List everything that the discussion of trust and society below names as a resource.

- TEXT BLOCK -
____

Agreed, you can't be universally naively trusting. You can end up following really bad advice, or you can end up endlessly switching paths as you are persuaded by new advice. In an RPG, if you never specialize down any skill tree, you never reach the higher level skills that make the whole thing work.

I don't entirely disagree with negative traits of modern people, but resisting submission does make sense from one perspective. Think of it like an immune system.

What do we call someone with an immune system that attacks vital organs? Sick or healthy?

Most people who preach something merely want your money. Most people who do speeches merely want you to invest in their cause. Most charities are scams. Everything competes for our attention and uses advanced techniques to manipulate us for the sake of making money.

Was this less true in the past, or is it merely that the grifters of yesteryear have mostly been forgotten?

It's perhaps true that much of the clergy was cynically parasitic on the medieval body politic. But that's a different question from whether they were net positive!

I don't think humans really attack themselves, they just close themselves off of the world in a manner which is unhealthy. It's like dying of thirst in front of a puddle of dirty water (edit: Or just water which you don't know the purity of before you drink it). Nietzsche advocated isolation for the purpose of growth, but he also wrote "whoever would remain clean among human beings must understand how to wash himself even with dirty water". I wonder if he thought of this as being possible.

It was much less true in the past, I think (at least, in our own communities. I'm not sure about our relation with strangers/outgroups). We've become much more exploitative, we're also more prone to look for the worst in others, as well as to look for weaknesses which can be exploited. I don't think old people are easier to scam because old people are dumb, I think it's because society has gotten less honest faster than old people have managed to adapt to that fact.

We're in the age of resource exhaustion, and "trust" is no less of a resource than oil is. Even "dignity" and "reputation" are resources. Companies like Blizzard are currently burning these. Resources like honor and respect are nearly depleted in the western world in my opinion. Mathematically, I think the solution is to optimize for the long-term rather than the short-term. If you optimize for an infinitely long period of time, it appears to me like you're immune to all social dilemma's and things like Goodhart's law and other harmful incentives. So the entire problem seems to be excessive short-term optimization.

Perhaps current parasites are no worse than those of old, but there seems to be many more of them now that we're all global rather than members of small local communities. And being "local" had advantages, I think it's the cause of the whole "high trust society" thing. A king would suffer if they hurt their own kingdom, so incentives like that protected against evil somewhat. But now, you can earn money by hurting somebody 1000s of miles away.

I'd ask "Which is best, to adapt well to a sick society, or to adapt poorly to a sick society"? Personally, I'm not entirely sure.

____

- SUPPLIED DATA -

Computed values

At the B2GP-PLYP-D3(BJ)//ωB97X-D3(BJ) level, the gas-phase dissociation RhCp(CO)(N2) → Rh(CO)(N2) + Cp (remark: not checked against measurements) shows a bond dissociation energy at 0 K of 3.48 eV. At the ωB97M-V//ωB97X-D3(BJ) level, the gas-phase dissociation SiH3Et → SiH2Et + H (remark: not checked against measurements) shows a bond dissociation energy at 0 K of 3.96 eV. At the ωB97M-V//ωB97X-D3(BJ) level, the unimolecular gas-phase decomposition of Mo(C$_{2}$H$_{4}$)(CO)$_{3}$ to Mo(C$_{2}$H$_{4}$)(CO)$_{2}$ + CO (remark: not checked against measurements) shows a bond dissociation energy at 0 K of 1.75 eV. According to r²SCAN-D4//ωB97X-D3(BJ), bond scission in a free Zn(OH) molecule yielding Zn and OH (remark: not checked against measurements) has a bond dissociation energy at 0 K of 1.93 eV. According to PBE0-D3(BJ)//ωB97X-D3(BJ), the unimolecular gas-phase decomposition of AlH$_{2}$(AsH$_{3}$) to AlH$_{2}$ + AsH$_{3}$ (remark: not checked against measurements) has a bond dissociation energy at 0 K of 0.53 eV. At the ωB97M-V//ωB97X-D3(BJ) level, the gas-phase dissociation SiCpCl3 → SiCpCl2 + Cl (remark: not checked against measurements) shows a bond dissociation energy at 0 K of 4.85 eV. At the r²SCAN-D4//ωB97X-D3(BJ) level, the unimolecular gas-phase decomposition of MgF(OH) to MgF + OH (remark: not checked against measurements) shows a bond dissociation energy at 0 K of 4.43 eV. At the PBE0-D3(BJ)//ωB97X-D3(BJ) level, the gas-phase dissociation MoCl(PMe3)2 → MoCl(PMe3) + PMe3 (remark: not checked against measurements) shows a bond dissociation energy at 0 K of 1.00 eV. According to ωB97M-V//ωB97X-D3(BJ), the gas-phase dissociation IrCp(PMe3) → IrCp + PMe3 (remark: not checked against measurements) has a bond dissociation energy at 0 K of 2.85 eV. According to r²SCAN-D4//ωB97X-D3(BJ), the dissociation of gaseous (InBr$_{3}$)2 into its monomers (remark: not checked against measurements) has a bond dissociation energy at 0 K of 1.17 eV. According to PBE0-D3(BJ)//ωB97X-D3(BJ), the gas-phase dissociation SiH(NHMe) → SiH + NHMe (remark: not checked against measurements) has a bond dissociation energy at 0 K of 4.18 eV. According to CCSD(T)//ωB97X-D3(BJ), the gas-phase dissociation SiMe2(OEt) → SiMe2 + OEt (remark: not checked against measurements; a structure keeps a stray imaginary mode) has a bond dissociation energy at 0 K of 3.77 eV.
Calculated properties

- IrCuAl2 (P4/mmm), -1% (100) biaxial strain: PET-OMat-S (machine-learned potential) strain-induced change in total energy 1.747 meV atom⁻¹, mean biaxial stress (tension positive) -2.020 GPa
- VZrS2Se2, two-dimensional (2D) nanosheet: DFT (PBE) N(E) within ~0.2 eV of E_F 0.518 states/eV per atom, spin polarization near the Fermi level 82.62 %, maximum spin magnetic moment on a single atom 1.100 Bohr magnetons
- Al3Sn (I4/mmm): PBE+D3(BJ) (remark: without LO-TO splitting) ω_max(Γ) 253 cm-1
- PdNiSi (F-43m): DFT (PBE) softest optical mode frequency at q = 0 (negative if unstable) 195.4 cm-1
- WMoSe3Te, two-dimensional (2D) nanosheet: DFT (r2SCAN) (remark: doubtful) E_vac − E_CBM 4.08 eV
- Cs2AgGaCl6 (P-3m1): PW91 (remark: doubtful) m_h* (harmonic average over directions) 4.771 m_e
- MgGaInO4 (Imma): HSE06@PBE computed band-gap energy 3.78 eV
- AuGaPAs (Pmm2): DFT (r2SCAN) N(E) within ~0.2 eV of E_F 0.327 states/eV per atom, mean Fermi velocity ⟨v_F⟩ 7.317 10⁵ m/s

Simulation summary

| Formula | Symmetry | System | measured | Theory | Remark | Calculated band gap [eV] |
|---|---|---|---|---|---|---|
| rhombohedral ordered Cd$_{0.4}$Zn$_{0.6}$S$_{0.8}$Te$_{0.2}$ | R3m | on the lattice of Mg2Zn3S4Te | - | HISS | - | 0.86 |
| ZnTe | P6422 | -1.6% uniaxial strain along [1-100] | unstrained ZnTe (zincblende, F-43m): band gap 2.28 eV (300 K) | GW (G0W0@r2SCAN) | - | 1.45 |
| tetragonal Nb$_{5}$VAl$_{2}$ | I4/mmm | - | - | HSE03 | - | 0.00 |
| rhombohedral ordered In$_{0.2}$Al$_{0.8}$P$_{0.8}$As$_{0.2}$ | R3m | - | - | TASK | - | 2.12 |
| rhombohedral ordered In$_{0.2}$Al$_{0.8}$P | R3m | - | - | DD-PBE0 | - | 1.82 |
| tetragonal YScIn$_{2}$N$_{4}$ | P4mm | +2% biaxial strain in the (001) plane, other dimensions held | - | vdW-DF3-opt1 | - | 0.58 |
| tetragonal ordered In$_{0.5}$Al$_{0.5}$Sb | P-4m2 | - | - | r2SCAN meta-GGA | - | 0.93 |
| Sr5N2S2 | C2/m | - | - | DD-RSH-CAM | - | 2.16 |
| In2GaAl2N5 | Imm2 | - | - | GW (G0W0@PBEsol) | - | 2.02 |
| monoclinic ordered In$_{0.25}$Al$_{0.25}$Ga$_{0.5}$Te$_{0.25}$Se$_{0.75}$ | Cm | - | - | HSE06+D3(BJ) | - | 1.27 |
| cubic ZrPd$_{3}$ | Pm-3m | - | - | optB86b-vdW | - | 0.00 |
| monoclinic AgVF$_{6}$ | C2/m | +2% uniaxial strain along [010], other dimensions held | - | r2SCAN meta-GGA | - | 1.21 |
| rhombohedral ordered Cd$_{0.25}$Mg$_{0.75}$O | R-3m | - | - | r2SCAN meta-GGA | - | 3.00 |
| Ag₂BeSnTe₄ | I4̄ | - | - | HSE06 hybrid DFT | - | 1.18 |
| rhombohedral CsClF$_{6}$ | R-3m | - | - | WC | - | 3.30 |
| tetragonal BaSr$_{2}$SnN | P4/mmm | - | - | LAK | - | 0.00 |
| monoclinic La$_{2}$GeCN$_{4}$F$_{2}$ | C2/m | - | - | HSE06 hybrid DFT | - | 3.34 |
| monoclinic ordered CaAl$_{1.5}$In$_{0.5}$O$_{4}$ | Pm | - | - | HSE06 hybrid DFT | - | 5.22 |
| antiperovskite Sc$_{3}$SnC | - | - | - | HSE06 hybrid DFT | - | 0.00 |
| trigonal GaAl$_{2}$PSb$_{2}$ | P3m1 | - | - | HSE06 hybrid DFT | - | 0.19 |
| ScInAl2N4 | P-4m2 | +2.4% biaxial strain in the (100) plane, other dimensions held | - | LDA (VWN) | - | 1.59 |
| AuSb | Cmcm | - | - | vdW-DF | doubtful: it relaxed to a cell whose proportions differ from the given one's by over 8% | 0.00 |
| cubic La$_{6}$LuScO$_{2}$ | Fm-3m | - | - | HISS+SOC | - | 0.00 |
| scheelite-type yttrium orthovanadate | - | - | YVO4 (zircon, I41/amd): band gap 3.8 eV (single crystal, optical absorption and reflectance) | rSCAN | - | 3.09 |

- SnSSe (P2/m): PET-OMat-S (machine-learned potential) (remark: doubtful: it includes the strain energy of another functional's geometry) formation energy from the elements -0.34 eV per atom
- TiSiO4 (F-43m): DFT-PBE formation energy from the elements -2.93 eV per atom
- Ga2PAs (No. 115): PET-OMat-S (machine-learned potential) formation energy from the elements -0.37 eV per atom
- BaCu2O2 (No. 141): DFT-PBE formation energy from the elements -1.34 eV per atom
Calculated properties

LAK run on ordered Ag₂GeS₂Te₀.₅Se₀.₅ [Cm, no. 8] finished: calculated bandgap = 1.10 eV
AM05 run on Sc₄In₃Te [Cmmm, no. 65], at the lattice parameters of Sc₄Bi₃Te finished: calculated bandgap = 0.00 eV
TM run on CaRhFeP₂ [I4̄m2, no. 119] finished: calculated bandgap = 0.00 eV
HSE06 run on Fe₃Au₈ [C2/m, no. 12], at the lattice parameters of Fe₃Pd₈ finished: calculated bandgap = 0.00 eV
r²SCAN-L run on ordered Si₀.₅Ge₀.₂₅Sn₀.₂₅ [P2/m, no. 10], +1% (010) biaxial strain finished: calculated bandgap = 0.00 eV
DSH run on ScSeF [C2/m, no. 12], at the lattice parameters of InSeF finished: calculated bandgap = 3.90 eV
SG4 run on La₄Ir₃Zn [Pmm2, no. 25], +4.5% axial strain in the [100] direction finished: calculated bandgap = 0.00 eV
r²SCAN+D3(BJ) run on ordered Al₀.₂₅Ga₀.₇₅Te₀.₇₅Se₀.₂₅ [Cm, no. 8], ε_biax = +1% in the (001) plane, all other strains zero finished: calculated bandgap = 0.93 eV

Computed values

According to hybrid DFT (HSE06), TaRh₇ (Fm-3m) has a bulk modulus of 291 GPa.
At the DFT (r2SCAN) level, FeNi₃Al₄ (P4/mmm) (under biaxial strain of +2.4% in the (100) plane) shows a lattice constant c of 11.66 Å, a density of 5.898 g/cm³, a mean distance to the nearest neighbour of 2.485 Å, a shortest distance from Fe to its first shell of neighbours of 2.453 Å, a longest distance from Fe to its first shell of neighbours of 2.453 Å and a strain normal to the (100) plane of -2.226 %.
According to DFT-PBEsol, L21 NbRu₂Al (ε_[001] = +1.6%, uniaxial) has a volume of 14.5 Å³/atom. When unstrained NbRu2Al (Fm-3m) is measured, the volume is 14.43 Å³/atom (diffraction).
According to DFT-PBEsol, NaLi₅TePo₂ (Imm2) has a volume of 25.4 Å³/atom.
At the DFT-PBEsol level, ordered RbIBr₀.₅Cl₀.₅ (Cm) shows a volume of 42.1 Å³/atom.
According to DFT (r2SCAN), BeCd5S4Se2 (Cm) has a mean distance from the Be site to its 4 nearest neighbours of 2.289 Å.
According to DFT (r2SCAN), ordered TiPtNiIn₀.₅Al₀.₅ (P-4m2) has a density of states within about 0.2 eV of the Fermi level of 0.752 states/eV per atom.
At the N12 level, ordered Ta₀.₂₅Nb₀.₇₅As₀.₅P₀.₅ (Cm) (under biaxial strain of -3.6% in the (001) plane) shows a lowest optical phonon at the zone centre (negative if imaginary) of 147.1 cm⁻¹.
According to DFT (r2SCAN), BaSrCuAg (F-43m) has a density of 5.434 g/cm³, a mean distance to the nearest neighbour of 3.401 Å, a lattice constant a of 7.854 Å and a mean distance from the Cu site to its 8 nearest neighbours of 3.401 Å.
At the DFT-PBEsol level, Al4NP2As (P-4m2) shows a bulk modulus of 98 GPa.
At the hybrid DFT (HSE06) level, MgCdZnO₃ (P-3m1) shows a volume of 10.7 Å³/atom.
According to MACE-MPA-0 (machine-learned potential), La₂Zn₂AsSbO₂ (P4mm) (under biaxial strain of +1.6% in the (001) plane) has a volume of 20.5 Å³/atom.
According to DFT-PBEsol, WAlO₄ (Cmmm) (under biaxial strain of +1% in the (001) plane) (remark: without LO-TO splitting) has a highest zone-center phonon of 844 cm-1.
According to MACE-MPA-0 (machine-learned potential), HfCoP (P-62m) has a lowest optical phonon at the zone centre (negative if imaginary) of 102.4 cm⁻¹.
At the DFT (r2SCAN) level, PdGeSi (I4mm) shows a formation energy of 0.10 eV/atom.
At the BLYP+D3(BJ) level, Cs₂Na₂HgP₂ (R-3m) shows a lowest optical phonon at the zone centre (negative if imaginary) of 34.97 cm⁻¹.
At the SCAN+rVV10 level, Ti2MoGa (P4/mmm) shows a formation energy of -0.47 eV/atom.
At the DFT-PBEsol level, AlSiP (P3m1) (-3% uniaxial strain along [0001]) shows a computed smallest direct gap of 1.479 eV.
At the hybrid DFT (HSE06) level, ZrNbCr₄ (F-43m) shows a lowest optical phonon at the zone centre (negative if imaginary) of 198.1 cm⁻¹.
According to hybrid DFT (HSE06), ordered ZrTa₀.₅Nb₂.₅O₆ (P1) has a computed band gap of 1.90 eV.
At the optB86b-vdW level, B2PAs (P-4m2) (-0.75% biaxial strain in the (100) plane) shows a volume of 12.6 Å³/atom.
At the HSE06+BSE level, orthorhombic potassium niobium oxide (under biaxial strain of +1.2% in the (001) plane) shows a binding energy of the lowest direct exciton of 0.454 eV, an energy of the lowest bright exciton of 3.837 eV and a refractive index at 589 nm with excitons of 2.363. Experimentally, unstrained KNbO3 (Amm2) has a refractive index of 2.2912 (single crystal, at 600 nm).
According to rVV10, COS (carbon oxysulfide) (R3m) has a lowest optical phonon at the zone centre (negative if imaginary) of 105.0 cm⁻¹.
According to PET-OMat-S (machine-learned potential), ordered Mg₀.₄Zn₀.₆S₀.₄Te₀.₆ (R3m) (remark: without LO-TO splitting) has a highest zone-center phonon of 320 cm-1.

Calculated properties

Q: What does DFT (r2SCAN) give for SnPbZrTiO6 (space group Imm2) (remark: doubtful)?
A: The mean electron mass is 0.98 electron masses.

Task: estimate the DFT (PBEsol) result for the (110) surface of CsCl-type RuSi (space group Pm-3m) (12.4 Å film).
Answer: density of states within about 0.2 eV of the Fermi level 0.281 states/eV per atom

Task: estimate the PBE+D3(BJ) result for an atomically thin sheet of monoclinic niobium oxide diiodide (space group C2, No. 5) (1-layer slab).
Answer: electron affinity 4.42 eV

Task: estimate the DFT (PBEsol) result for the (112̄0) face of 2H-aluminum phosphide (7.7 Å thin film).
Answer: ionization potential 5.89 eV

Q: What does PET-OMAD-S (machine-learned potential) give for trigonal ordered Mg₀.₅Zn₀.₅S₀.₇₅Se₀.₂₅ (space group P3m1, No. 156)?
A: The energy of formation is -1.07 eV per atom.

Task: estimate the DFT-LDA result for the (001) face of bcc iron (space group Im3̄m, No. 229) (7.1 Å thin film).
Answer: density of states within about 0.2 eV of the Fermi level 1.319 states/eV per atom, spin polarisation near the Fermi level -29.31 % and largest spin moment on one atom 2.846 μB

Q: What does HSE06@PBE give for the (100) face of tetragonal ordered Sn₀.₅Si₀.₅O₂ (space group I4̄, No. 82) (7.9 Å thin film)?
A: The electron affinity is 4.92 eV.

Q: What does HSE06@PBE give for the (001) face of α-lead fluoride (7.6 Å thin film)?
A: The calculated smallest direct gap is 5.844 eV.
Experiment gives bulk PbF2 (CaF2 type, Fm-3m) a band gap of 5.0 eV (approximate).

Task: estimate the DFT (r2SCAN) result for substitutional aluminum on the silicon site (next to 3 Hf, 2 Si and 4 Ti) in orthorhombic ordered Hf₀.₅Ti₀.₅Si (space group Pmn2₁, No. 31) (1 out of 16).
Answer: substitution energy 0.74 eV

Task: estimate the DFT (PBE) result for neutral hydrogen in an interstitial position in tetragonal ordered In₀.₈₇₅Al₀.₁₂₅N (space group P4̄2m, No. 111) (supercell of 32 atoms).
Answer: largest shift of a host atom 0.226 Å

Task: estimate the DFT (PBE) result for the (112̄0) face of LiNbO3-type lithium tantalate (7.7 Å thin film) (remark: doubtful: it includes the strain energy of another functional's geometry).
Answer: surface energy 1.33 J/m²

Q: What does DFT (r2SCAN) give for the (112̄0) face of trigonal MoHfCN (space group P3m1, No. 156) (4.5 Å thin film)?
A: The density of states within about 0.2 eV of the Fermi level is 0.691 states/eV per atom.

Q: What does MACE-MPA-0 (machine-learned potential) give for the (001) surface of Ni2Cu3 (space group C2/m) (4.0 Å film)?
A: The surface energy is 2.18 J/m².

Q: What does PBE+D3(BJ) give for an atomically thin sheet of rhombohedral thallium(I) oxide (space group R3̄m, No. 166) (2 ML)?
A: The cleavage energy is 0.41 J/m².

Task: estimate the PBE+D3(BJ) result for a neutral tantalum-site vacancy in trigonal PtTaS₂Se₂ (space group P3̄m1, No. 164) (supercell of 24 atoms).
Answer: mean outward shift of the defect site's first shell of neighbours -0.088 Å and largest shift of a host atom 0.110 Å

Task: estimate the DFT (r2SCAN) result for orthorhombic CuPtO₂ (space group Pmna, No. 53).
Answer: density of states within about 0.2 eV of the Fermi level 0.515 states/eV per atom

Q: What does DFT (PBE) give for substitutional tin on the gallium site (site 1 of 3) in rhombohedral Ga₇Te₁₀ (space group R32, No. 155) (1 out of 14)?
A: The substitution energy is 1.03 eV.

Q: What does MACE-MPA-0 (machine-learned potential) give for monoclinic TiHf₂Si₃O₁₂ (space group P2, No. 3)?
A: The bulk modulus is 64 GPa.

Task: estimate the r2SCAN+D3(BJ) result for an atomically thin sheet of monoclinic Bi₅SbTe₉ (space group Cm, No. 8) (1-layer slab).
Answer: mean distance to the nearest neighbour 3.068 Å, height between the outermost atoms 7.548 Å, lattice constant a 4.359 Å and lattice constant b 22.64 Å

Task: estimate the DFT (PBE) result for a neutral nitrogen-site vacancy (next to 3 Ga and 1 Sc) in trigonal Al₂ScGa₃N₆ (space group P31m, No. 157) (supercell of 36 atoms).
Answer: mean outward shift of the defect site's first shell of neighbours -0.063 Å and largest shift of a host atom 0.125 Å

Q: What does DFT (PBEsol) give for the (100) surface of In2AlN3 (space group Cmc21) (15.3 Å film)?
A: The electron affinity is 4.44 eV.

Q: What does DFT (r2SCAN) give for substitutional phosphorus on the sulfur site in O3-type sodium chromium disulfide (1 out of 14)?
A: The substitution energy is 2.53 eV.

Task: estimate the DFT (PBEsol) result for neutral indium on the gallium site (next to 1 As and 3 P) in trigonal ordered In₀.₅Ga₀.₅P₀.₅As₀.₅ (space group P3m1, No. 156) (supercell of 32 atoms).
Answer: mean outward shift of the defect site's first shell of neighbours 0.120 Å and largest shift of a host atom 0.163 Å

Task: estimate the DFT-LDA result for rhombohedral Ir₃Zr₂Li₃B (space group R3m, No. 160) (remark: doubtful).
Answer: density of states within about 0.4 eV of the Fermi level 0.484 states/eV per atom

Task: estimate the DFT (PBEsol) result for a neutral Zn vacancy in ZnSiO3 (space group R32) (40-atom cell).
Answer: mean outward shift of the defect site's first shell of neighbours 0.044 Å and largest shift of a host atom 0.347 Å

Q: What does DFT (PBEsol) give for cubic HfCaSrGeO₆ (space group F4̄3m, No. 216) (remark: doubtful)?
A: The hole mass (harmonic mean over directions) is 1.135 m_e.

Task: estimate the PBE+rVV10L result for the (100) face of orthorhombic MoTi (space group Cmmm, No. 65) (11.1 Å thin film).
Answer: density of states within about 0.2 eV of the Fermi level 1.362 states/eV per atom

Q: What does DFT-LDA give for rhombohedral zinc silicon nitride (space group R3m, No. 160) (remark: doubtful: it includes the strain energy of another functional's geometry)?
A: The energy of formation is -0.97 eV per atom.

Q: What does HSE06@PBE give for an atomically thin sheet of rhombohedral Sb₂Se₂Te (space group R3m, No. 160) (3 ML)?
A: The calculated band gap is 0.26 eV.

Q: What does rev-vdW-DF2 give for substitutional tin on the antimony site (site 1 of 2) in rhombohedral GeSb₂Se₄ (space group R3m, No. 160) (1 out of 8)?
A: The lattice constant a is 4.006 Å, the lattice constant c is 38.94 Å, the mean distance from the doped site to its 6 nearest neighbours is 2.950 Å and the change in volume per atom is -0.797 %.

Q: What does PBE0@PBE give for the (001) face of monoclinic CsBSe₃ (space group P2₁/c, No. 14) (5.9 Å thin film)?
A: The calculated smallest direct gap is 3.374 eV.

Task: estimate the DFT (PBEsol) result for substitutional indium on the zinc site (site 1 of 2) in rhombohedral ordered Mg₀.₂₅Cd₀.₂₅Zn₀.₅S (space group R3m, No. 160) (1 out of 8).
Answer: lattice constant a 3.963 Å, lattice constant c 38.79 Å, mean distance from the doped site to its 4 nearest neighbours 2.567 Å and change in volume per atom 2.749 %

____

- FINISHED EXERCISE -
The discussion names trust, oil, dignity, reputation, honor and respect as resources.